To sync the local expofiles directory back to the server after you have edited updates (e.g. scanned some hand-drawn surveys into expofiles/surveyscans/ (but only if your machine runs Linux):

rsync -nazv --delete-after /home/expo/expofiles/surveyscans/2019/ expo@expo.survex.com:expofiles/surveyscans/2019
then CHECK that the list of files it produces matches the ones you absolutely intend to delete forever! ONLY THEN do it without the "-n" option. "-n" is the same as "--dry-run" which shows you the overwriting changes but doesn't actually do them.

Note that the target folder has no trailing slash but that the source folder does. Important.

Always:

(do be incredibly careful not to delete piles of stuff then rsync back, or to get the directory level of the command wrong - as it'll all get deleted on the server too, and we will not have backups if these are recent files!). It's absolutely vital to use rsync --dry-run --delete-after first to check what would be deleted.

If your version of rsync produces output for every folder it sees, even if it is not update, then pipe the output through

| grep -v "/$"
to hide the folders which have a termial slash.

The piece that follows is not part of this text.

These calculated values have been blurred a little, so none is exact

compound; symmetry; case; method; remark; migration barrier (in all three dimensions) [eV]
ZnS; F-43m; Ru migration by the interstitial mechanism, zinc-blende, charge +2; approximate r2SCAN; "If the spin changes on the way, to 2 unpaired electrons, the barrier in r2SCAN in the smaller cell could be as low as 1.80 eV; If the spin changes on the way, to 4 unpaired electrons, the barrier in r2SCAN could be as low as 1.71 eV; If the spin changes on the way, to 4 unpaired electrons, the barrier in HSE06 could be as low as 1.87 eV"; 1.69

Estimates for ideal, clean interfaces

{"compound": "body-centered tetragonal In(110) on top of tetragonal Sn(100)", "method": "ML-predicted r2SCAN+rVV10", "ideal work of separation [J m-2]": 0.93}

If you are using rsync from an NTFS folder on a Windows machine (even if you are using WSL to do it) you will not necessarily get all the files cleanly as some legal Linux filenames are incompatible with Windows. What will happen is that

  1. rsync will invisibly change the names as it downloads them from the Linux expo server to your Windows machine, but
  2. then it forgets what it has done and
  3. when you next try to rsynchronise using rsync, it will
  4. re-upload all the renamed files and maybe delete the originals even if you have touched none of them.
  5. This pollutes the server and would break links between survex files and drawings file.
Now there won't be any problems with simple filenames using all lowercase letters and no funny characters (except for "con.jpg" and similar of course*), but we have nothing in place to stop anyone creating (using Linux) an incompatible filename of that sort somewhere in that 40GB or of detecting the problem at the time. So be extra, extra careful and religiously use the -n (DRY RUN) setting and manually check all changes before running rsync without -n.

(We may also have an issue with rsync not using the appropriate user:group attributes for files pushed back to the server. This may not cause any problems, but watch out for it.)

* CON is an MS-DOS identifier for the CONSOLE and it is still an illegal Windows filename. It's not the only thing like that.